The player with the white pieces always moves first. Then the player with black pieces follows, then white again, then black and so on until the end of the game. It is up to an agreement of the players who will make the first move, or they may toss. Tossing may be made by way of flipping a coin or having one player guess the color of the hidden pawn in the other player's hand.

A draw

Chess games may end with a draw.

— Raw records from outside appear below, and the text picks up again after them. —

Relaxed structures: SrVO3

In SrVO3, every V atom was replaced by Ta or Pb. Each began in the structure of SrVO3, and the atoms and the lattice relaxed within its symmetry.

SrVO3 (Pm-3m), unstable to distortion according to a learned potential, relaxed in r2SCAN (our DFT code):
{"group": "Pm-3m", "cell": {"a": 3.829}, "sites": [["O", "3c", 0, 0.5, 0.5], ["Sr", "1a", 0, 0, 0], ["V", "1b", 0.5, 0.5, 0.5]]}

SrVO3 (Pm-3m), unstable to distortion according to a learned potential, relaxed in rMS-RPBEl (VASP):
{"group": "Pm-3m", "cell": {"a": 3.872}, "sites": [["O", "3c", 0, 0.5, 0.5], ["Sr", "1a", 0, 0, 0], ["V", "1b", 0.5, 0.5, 0.5]]}

SrVO3 (Pm-3m), unstable to distortion according to a learned potential, relaxed in r2SCAN+rVV10 (our DFT code):
{"group": "Pm-3m", "cell": {"a": 3.818}, "sites": [["O", "3c", 0, 0.5, 0.5], ["Sr", "1a", 0, 0, 0], ["V", "1b", 0.5, 0.5, 0.5]]}

SrVO3 (Pm-3m), unstable to distortion according to a learned potential, relaxed in HSE06 (our DFT code):
{"group": "Pm-3m", "cell": {"a": 3.809}, "sites": [["O", "3c", 0, 0.5, 0.5], ["Sr", "1a", 0, 0, 0], ["V", "1b", 0.5, 0.5, 0.5]]}

SrTaO3 (Pm-3m), relaxed in r2SCAN (our DFT code):
{"group": "Pm-3m", "cell": {"a": 4.032}, "sites": [["O", "3c", 0, 0.5, 0.5], ["Sr", "1a", 0, 0, 0], ["Ta", "1b", 0.5, 0.5, 0.5]]}

SrTaO3 (Pm-3m), relaxed in rMS-RPBEl (VASP):
{"group": "Pm-3m", "cell": {"a": 4.063}, "sites": [["O", "3c", 0, 0.5, 0.5], ["Sr", "1a", 0, 0, 0], ["Ta", "1b", 0.5, 0.5, 0.5]]}

SrTaO3 (Pm-3m), relaxed in r2SCAN+rVV10 (our DFT code):
{"group": "Pm-3m", "cell": {"a": 4.021}, "sites": [["O", "3c", 0, 0.5, 0.5], ["Sr", "1a", 0, 0, 0], ["Ta", "1b", 0.5, 0.5, 0.5]]}

SrTaO3 (Pm-3m), relaxed in HSE06 (our DFT code):
{"group": "Pm-3m", "cell": {"a": 4.024}, "sites": [["O", "3c", 0, 0.5, 0.5], ["Sr", "1a", 0, 0, 0], ["Ta", "1b", 0.5, 0.5, 0.5]]}

SrPbO3 (Pm-3m), unstable to distortion according to a learned potential, relaxed in r2SCAN (our DFT code):
{"group": "Pm-3m", "cell": {"a": 4.231}, "sites": [["O", "3c", 0, 0.5, 0.5], ["Pb", "1b", 0.5, 0.5, 0.5], ["Sr", "1a", 0, 0, 0]]}

SrPbO3 (Pm-3m), unstable to distortion according to a learned potential, relaxed in PBEsol (VASP):
{"group": "Pm-3m", "cell": {"a": 4.232}, "sites": [["O", "3c", 0, 0.5, 0.5], ["Pb", "1b", 0.5, 0.5, 0.5], ["Sr", "1a", 0, 0, 0]]}

SrPbO3 (Pm-3m), unstable to distortion according to a learned potential, relaxed in rMS-RPBEl (VASP):
{"group": "Pm-3m", "cell": {"a": 4.299}, "sites": [["O", "3c", 0, 0.5, 0.5], ["Pb", "1b", 0.5, 0.5, 0.5], ["Sr", "1a", 0, 0, 0]]}

SrPbO3 (Pm-3m), unstable to distortion according to a learned potential, relaxed in r2SCAN+rVV10 (our DFT code):
{"group": "Pm-3m", "cell": {"a": 4.216}, "sites": [["O", "3c", 0, 0.5, 0.5], ["Pb", "1b", 0.5, 0.5, 0.5], ["Sr", "1a", 0, 0, 0]]}

SrPbO3 (Pm-3m), unstable to distortion according to a learned potential, relaxed in HSE06 (our DFT code):
{"group": "Pm-3m", "cell": {"a": 4.213}, "sites": [["O", "3c", 0, 0.5, 0.5], ["Pb", "1b", 0.5, 0.5, 0.5], ["Sr", "1a", 0, 0, 0]]}

SrTaO3 (Pm-3m), held on the lattice of SrVO3, relaxed in r2SCAN (our DFT code):
{"group": "Pm-3m", "cell": {"a": 3.829}, "sites": [["O", "3c", 0, 0.5, 0.5], ["Sr", "1a", 0, 0, 0], ["Ta", "1b", 0.5, 0.5, 0.5]]}

SrTaO3 (Pm-3m), held on the lattice of SrVO3, relaxed in PBEsol (VASP):
{"group": "Pm-3m", "cell": {"a": 3.816}, "sites": [["O", "3c", 0, 0.5, 0.5], ["Sr", "1a", 0, 0, 0], ["Ta", "1b", 0.5, 0.5, 0.5]]}

SrTaO3 (Pm-3m), held on the lattice of SrVO3, relaxed in rMS-RPBEl (VASP):
{"group": "Pm-3m", "cell": {"a": 3.872}, "sites": [["O", "3c", 0, 0.5, 0.5], ["Sr", "1a", 0, 0, 0], ["Ta", "1b", 0.5, 0.5, 0.5]]}

SrTaO3 (Pm-3m), held on the lattice of SrVO3, relaxed in r2SCAN+rVV10 (our DFT code):
{"group": "Pm-3m", "cell": {"a": 3.818}, "sites": [["O", "3c", 0, 0.5, 0.5], ["Sr", "1a", 0, 0, 0], ["Ta", "1b", 0.5, 0.5, 0.5]]}

SrTaO3 (Pm-3m), held on the lattice of SrVO3, relaxed in HSE06 (our DFT code):
{"group": "Pm-3m", "cell": {"a": 3.809}, "sites": [["O", "3c", 0, 0.5, 0.5], ["Sr", "1a", 0, 0, 0], ["Ta", "1b", 0.5, 0.5, 0.5]]}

There are five reasons why a chess game may end in a draw:
1) There are not enough pieces on the board to force a checkmate (example: the king and a bishop versus the king himself).
2) The players agree to a draw (if the player to move is not in check but can´t move anyway as by moving to any direction he would get into check.)
3) Fifty consecutive moves have been played where neither player has moved a pawn or captured a piece.
4) The players declare a draw if the same exact position is repeated three times in a row.
5) Stalemate / Pat is a situation in the game of chess where the player whose turn it is to move is not in check but has no legal move.

End of game

The chess game ends by checkmate, with a draw, by resignation, by forfeit on time. The purpose of the game is to checkmate the opponent´s king. This situation happens when the king is put into check and cannot get out of check, or escape it, or by capturing the piece endangering the king, covering / hiding the check by other piece, no escape is possible, castling is not possible. If such situation occurs the game is over.

Value of chess pieces

  • A pawn is worth 1
  • A knight is worth 2
  • A bishop is worth 3
  • A guardian is worth 4
  • A rook is worth 5
  • The queen is worth 9
  • The king is infinitely valuable

Chess notation

Chess notation was invented so that we could analyze chess games after playing them. Thanks to it we can register the whole game in writing, reproduce it and analyse. Each square has an exact coordinate and each piece is represented by an initial (N for knight, B for bishop, G for Guardian, Q for queen, R for rook, and K for king).

Tournament Rules

Touch-move

If a player touches one of his own pieces he must move that piece. If a player touches an opponent's piece, he must capture that piece. A player who wishes to touch a piece only to adjust it on the board he must first announce the intention, usually by saying “adjust”.

Clocks and Timers

Most tournaments use timers to regulate the time spent on each game, not on each move. Each player gets the same amount of time to use for his entire game. Once a player makes a move he then touches a button on the clock upon which he starts the time for the opponent. If a player runs out of time and the opponent calls the time, then the player who ran out of time loses the game - if the opponent does not have enough pieces to checkmate, in which case it is a draw.